WHAT THE TASK REQUIRES: Repeat the full listing exactly.

INPUT DATA:
◇ ◇ ◇ ◇ ◇ ◇ ◇

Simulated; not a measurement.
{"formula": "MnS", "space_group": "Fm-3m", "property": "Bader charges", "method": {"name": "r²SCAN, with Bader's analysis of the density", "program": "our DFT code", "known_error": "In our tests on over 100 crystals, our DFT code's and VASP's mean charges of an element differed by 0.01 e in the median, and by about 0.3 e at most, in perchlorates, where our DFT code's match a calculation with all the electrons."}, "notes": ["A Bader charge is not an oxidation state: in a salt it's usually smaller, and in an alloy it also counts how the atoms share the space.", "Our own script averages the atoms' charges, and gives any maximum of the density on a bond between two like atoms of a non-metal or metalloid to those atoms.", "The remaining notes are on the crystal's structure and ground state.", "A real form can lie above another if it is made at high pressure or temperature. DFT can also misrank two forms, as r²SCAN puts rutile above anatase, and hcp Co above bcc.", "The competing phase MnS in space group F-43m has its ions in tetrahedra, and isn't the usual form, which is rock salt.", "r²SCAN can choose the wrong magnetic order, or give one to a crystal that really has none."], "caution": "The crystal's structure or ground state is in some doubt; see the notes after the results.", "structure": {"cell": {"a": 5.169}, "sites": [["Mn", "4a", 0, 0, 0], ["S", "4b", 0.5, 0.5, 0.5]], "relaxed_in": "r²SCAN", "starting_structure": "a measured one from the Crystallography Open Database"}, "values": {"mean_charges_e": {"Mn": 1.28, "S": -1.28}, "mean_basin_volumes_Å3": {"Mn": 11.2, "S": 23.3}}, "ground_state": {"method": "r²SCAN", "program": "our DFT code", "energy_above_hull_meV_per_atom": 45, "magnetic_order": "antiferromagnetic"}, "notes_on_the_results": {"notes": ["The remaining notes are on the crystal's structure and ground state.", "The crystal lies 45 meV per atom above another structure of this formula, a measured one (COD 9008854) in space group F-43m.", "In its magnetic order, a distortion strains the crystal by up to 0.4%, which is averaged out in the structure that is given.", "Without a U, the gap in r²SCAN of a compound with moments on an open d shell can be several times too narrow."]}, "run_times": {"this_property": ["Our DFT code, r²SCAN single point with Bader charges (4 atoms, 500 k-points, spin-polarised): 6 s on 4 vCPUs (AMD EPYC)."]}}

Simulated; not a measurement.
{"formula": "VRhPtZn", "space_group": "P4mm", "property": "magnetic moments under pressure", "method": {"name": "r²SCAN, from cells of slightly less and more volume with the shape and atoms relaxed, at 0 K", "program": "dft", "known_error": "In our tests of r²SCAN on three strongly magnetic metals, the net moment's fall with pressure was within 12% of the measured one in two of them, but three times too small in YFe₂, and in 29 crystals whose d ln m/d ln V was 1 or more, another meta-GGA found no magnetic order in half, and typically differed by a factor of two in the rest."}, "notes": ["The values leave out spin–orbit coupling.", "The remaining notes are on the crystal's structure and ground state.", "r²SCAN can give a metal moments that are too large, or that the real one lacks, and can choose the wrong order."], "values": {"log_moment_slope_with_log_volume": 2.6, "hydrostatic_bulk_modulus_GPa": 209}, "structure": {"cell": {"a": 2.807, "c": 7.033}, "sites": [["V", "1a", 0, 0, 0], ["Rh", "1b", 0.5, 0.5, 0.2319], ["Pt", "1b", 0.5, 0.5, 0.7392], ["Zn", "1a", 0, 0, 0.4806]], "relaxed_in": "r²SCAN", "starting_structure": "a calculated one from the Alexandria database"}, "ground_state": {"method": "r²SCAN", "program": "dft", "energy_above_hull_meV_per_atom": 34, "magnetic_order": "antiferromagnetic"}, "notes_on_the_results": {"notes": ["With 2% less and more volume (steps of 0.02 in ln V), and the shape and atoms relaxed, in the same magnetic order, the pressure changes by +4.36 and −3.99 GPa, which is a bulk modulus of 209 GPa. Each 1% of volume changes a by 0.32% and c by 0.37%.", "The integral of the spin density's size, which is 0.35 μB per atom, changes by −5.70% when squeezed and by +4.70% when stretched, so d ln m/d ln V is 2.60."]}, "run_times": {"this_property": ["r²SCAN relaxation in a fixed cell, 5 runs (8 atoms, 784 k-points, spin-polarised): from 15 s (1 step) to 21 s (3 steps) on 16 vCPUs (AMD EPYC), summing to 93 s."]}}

◇ ◇ ◇ ◇ ◇ ◇ ◇

RESULT OF THE TASK:
Simulated; not a measurement.
{"formula": "MnS", "space_group": "Fm-3m", "property": "Bader charges", "method": {"name": "r²SCAN, with Bader's analysis of the density", "program": "our DFT code", "known_error": "In our tests on over 100 crystals, our DFT code's and VASP's mean charges of an element differed by 0.01 e in the median, and by about 0.3 e at most, in perchlorates, where our DFT code's match a calculation with all the electrons."}, "notes": ["A Bader charge is not an oxidation state: in a salt it's usually smaller, and in an alloy it also counts how the atoms share the space.", "Our own script averages the atoms' charges, and gives any maximum of the density on a bond between two like atoms of a non-metal or metalloid to those atoms.", "The remaining notes are on the crystal's structure and ground state.", "A real form can lie above another if it is made at high pressure or temperature. DFT can also misrank two forms, as r²SCAN puts rutile above anatase, and hcp Co above bcc.", "The competing phase MnS in space group F-43m has its ions in tetrahedra, and isn't the usual form, which is rock salt.", "r²SCAN can choose the wrong magnetic order, or give one to a crystal that really has none."], "caution": "The crystal's structure or ground state is in some doubt; see the notes after the results.", "structure": {"cell": {"a": 5.169}, "sites": [["Mn", "4a", 0, 0, 0], ["S", "4b", 0.5, 0.5, 0.5]], "relaxed_in": "r²SCAN", "starting_structure": "a measured one from the Crystallography Open Database"}, "values": {"mean_charges_e": {"Mn": 1.28, "S": -1.28}, "mean_basin_volumes_Å3": {"Mn": 11.2, "S": 23.3}}, "ground_state": {"method": "r²SCAN", "program": "our DFT code", "energy_above_hull_meV_per_atom": 45, "magnetic_order": "antiferromagnetic"}, "notes_on_the_results": {"notes": ["The remaining notes are on the crystal's structure and ground state.", "The crystal lies 45 meV per atom above another structure of this formula, a measured one (COD 9008854) in space group F-43m.", "In its magnetic order, a distortion strains the crystal by up to 0.4%, which is averaged out in the structure that is given.", "Without a U, the gap in r²SCAN of a compound with moments on an open d shell can be several times too narrow."]}, "run_times": {"this_property": ["Our DFT code, r²SCAN single point with Bader charges (4 atoms, 500 k-points, spin-polarised): 6 s on 4 vCPUs (AMD EPYC)."]}}

Simulated; not a measurement.
{"formula": "VRhPtZn", "space_group": "P4mm", "property": "magnetic moments under pressure", "method": {"name": "r²SCAN, from cells of slightly less and more volume with the shape and atoms relaxed, at 0 K", "program": "dft", "known_error": "In our tests of r²SCAN on three strongly magnetic metals, the net moment's fall with pressure was within 12% of the measured one in two of them, but three times too small in YFe₂, and in 29 crystals whose d ln m/d ln V was 1 or more, another meta-GGA found no magnetic order in half, and typically differed by a factor of two in the rest."}, "notes": ["The values leave out spin–orbit coupling.", "The remaining notes are on the crystal's structure and ground state.", "r²SCAN can give a metal moments that are too large, or that the real one lacks, and can choose the wrong order."], "values": {"log_moment_slope_with_log_volume": 2.6, "hydrostatic_bulk_modulus_GPa": 209}, "structure": {"cell": {"a": 2.807, "c": 7.033}, "sites": [["V", "1a", 0, 0, 0], ["Rh", "1b", 0.5, 0.5, 0.2319], ["Pt", "1b", 0.5, 0.5, 0.7392], ["Zn", "1a", 0, 0, 0.4806]], "relaxed_in": "r²SCAN", "starting_structure": "a calculated one from the Alexandria database"}, "ground_state": {"method": "r²SCAN", "program": "dft", "energy_above_hull_meV_per_atom": 34, "magnetic_order": "antiferromagnetic"}, "notes_on_the_results": {"notes": ["With 2% less and more volume (steps of 0.02 in ln V), and the shape and atoms relaxed, in the same magnetic order, the pressure changes by +4.36 and −3.99 GPa, which is a bulk modulus of 209 GPa. Each 1% of volume changes a by 0.32% and c by 0.37%.", "The integral of the spin density's size, which is 0.35 μB per atom, changes by −5.70% when squeezed and by +4.70% when stretched, so d ln m/d ln V is 2.60."]}, "run_times": {"this_property": ["r²SCAN relaxation in a fixed cell, 5 runs (8 atoms, 784 k-points, spin-polarised): from 15 s (1 step) to 21 s (3 steps) on 16 vCPUs (AMD EPYC), summing to 93 s."]}}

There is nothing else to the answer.